Authorized user vs. joint account holder
As the first sharing method, adding your boyfriend as an authorized user grants him permission to use your account (with his own card), but he is not responsible for the bills and has no power to make changes to the account. The second method, making him a joint account holder, gives him equal responsibility for the account, including the bill, and gives him the power to make changes to the account. Since your boyfriend lacks experience with credit, we would not recommend adding him as a joint account holder.
Pros and cons to adding an authorized user
Making him an authorized user satisfies a happy medium: You can help your partner build his credit without losing autonomy of your finances. Still, consider if your help is necessary. This decision is not to be taken lightly, so weigh the following pros and cons.
- Help him build credit. Assuming you have good credit card habits (on-time payments, low debt-to-credit ratio, etc.), that will be reflected on his credit report and help him build good credit.
- Earn more points. If it’s a rewards card, his purchases will also count toward your rewards points, so you can get to your reward goals that much faster. Some credit card companies also give bonus points for adding an authorized user.
- You maintain control. As the account holder, you have the power to control his spending. You can accomplish this in one of two ways. First, don’t give him a physical credit card, and he can’t spend on your account at all. Some credit card companies will let you choose if you want a physical card for your authorized user. Otherwise, the authorized user’s card is mailed to the account holder, so you have the option of passing it along to him or not. Second, your credit card company may allow you to set spending limits for authorized users. If so, you can decide how much he is allowed to spend on your account. Since he has no power to make changes to the account, he cannot request a card for himself or change his spending limit.
- You are liable for his spending. If he has a card and you choose not to or are unable to set a spending limit for him, he might run up a lofty bill for you. Even if he has every intention of being responsible, people have a tendency to spend more money when it’s not their own. This is especially worrisome if you break up. If you don’t remove him from your account right away, he has the power to do a lot of damage to your finances. And he won’t be liable for any of it.It could hurt your credit. He could max out your card or even just put a high balance on it. Since one of the factors that affects your credit score is debt-to-credit ratio, that could have a negative impact on your credit.
- It could hurt his credit. On the flip side, if your credit card habits aren’t so great, it could hurt his credit. Missing or making payments late or racking up high balances yourself will have the same negative impact on his credit.

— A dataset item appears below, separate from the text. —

DFT results

With r²SCAN, we obtain for tetragonal CoNi4Pt5 [P4/mmm] a cell volume per atom of 13.2 Å3/atom.

With r²SCAN, we obtain for monoclinic BiLaO4 [C2/c] a cell volume per atom of 14.9 Å3/atom.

Also, when he is removed from your account, there might be a dip in his credit score. Make sure that he opens his own credit card as soon as he begins to establish credit so he can continue building his own credit rating after you remove him.
If you take the proper precautions, you can easily add your boyfriend as an authorized user, help him build credit, and protect your credit at the same time. Without the proper precautions, though, it could just as easily hurt you both.